## APPLY WHAT YOU READ:
(1) Decide whether each statement below agrees with the text about Ripley and the alien. Answer yes or no for each and quote the words of the text that decide it.
(a) Ripley's cryobed was broken.
(b) The alien inside the dog hatched before the one in Ripley.
(c) The last jailor agrees to send the rescue team back to Earth.
(2) Use the text about Ripley and the alien to answer these questions, giving one full sentence for each.
(a) In the previous films, how soon is the alien shown to break out of the host?
(b) Who is sending the rescue team to fetch Ripley?
(c) What do the jailors on the prison planet not have?

## TEXT SECTION:
The fact that Ripley had an embryo in her the entire time is ridiculous for a number of reasons. As I’ve mentioned in previous articles, her cryobed wasn’t broken, so there was no way the alien would’ve been able to attach itself to Ripley. Also, this is inconsistent with the previous films where the alien is shown to break out of the host after only a few hours. It’s established that a rescue team from the Company is being sent to fetch Ripley, and they’ll land on the prison planet in about a week. This team arrives before the end of the film, so we can infer that approximately a week has past since Ripley was pulled from the shuttle’s wreckage. Furthermore, the dog was implanted after Ripley, yet the alien inside it “hatched” first. The continuity is shot, and we can only assume that Ripley is alive only because the plot needs her.

Once Ripley realizes that an awful death awaits her, she tries to convince the last jailor to send the rescue team back to Earth. He refuses because he wants someone with guns to handle the alien. That’s right. The jailors don’t have any guns. . . on a prison planet. The movie tries to mitigate this stupidity by showing Ripley’s chagrin at the idea, but this did nothing to suspend my disbelief. There’s no way a prison filled with murderers wouldn’t have armed guards, but that’s what the movie wants us to believe.

## DATASET CONTENT:
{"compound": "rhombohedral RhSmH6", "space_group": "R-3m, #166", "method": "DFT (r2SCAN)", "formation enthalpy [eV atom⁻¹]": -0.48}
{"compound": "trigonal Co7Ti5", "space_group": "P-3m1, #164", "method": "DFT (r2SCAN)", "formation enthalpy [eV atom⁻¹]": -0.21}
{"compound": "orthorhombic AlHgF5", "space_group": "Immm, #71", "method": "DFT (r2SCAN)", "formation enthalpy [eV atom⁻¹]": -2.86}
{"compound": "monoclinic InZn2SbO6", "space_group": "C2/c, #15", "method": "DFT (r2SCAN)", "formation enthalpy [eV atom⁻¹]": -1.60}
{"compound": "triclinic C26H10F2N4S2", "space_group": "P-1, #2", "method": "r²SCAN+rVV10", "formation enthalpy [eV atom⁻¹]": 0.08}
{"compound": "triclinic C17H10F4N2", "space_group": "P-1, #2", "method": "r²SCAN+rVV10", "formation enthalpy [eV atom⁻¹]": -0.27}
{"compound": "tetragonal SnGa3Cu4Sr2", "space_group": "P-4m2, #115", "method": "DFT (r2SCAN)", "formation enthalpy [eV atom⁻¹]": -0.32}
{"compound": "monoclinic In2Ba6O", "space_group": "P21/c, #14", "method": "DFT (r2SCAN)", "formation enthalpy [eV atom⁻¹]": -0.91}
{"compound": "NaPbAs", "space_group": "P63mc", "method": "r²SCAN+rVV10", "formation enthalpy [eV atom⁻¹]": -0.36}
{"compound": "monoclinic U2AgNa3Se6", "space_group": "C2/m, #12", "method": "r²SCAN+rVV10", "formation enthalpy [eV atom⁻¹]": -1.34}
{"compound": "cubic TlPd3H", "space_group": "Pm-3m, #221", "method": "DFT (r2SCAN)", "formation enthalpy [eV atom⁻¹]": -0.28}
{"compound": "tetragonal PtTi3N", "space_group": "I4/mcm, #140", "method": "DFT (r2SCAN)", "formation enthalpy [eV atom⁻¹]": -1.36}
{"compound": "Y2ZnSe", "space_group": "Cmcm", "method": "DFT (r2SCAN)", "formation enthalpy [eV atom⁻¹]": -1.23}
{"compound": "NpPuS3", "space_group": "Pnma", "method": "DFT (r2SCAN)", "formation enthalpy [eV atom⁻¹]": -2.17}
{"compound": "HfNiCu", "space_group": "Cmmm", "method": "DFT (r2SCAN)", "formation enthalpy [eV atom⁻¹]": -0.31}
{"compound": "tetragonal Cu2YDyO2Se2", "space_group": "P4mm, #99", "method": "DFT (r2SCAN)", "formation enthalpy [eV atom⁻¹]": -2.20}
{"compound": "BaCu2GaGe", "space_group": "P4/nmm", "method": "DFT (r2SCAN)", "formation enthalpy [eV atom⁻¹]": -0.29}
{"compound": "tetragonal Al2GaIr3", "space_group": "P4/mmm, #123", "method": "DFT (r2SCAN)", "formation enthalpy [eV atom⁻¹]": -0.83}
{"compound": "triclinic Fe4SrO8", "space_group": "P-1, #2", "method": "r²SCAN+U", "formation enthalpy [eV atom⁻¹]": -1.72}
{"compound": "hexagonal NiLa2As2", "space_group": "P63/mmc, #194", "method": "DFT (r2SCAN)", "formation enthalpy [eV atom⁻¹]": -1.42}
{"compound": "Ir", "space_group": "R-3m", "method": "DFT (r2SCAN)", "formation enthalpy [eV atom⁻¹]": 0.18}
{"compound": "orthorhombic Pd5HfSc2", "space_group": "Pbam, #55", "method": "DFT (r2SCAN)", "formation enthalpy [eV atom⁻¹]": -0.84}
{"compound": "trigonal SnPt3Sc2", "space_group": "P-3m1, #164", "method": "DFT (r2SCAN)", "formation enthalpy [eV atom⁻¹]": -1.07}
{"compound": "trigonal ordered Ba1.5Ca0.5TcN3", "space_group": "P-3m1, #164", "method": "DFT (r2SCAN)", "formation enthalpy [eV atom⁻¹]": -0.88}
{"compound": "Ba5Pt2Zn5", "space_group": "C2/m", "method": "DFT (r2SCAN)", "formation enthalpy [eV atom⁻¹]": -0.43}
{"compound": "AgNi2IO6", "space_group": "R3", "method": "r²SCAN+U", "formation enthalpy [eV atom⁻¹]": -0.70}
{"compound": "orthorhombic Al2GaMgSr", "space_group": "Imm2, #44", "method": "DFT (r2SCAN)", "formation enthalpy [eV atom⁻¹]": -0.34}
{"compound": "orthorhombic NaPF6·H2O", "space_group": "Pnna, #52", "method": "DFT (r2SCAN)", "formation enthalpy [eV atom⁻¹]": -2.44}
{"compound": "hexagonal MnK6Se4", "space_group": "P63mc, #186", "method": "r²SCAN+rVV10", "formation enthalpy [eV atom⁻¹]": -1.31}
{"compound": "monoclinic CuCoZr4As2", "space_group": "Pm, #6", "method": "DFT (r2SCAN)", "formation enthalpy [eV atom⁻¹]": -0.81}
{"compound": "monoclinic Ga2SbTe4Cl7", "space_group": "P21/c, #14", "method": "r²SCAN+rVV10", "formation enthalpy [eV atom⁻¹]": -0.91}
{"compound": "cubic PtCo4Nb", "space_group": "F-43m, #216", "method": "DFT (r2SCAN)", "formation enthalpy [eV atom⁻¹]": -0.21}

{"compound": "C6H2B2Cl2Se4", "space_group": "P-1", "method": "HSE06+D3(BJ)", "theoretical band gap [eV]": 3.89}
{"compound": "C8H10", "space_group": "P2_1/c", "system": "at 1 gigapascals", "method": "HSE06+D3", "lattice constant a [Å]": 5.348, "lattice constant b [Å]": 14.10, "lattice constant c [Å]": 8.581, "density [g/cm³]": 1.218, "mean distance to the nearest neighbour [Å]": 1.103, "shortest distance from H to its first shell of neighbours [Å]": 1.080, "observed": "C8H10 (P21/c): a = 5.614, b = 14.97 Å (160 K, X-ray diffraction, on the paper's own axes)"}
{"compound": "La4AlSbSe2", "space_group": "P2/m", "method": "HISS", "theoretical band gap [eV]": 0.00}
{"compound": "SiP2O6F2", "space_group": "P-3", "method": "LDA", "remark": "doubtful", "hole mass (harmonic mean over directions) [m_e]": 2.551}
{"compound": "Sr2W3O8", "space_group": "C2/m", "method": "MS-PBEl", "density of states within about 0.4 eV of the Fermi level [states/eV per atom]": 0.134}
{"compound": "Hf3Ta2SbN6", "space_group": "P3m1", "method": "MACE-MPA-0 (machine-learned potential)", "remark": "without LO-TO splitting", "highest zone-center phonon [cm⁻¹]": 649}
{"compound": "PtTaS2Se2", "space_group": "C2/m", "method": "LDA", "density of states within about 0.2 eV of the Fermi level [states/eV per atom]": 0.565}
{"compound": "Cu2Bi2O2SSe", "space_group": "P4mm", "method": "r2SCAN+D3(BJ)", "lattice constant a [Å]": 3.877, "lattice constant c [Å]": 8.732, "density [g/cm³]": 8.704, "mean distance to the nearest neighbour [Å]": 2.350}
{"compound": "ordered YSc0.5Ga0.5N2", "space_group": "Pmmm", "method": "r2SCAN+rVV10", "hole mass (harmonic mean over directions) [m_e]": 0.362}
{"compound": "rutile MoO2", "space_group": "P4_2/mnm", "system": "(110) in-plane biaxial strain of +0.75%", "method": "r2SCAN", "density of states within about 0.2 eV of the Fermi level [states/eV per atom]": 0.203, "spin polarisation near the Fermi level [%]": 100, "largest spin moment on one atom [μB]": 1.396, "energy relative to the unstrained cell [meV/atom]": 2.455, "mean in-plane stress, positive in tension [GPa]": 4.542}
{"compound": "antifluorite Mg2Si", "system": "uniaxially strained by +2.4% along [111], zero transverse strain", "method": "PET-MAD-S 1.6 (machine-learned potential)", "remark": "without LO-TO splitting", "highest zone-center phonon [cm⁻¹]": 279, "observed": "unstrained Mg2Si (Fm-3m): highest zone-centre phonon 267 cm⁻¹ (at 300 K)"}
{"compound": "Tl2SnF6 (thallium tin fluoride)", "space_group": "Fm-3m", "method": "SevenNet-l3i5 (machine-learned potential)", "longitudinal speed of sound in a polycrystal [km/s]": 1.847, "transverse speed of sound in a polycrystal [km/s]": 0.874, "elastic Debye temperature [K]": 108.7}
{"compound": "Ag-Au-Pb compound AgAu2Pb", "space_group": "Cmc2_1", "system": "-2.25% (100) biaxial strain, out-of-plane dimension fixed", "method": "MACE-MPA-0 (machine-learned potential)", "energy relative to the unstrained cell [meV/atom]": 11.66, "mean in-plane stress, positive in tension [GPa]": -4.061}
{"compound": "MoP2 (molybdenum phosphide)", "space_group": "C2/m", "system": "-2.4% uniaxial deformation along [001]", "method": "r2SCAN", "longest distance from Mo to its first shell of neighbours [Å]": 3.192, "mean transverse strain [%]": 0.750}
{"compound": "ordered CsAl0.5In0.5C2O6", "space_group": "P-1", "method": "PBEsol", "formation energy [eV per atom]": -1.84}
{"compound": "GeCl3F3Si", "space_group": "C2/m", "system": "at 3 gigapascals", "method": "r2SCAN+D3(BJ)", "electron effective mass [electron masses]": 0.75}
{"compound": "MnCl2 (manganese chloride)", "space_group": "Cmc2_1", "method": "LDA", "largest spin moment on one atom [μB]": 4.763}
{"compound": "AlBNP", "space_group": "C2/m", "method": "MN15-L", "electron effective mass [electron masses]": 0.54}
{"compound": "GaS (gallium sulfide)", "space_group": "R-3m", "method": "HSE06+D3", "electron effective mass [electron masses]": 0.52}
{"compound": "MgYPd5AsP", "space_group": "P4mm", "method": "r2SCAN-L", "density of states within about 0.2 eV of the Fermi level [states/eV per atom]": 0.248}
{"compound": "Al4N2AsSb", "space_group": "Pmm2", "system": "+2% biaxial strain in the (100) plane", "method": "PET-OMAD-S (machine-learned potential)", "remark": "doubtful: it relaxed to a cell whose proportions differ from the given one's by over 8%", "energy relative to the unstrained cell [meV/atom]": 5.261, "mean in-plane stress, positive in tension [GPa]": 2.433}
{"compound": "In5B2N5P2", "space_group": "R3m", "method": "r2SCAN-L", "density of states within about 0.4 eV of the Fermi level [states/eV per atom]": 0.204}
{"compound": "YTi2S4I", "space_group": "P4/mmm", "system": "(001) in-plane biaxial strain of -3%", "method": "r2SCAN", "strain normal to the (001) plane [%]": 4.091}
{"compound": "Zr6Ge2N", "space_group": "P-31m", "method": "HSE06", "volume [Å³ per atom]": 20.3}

## PROBLEM SOLUTIONS:
(1)
(a) No: "her cryobed wasn’t broken"
(b) Yes: "the dog was implanted after Ripley, yet the alien inside it “hatched” first"
(c) No: "He refuses because he wants someone with guns to handle the alien."

(2)
(a) The alien is shown to break out of the host after only a few hours.
(b) The Company is sending the rescue team.
(c) The jailors do not have any guns.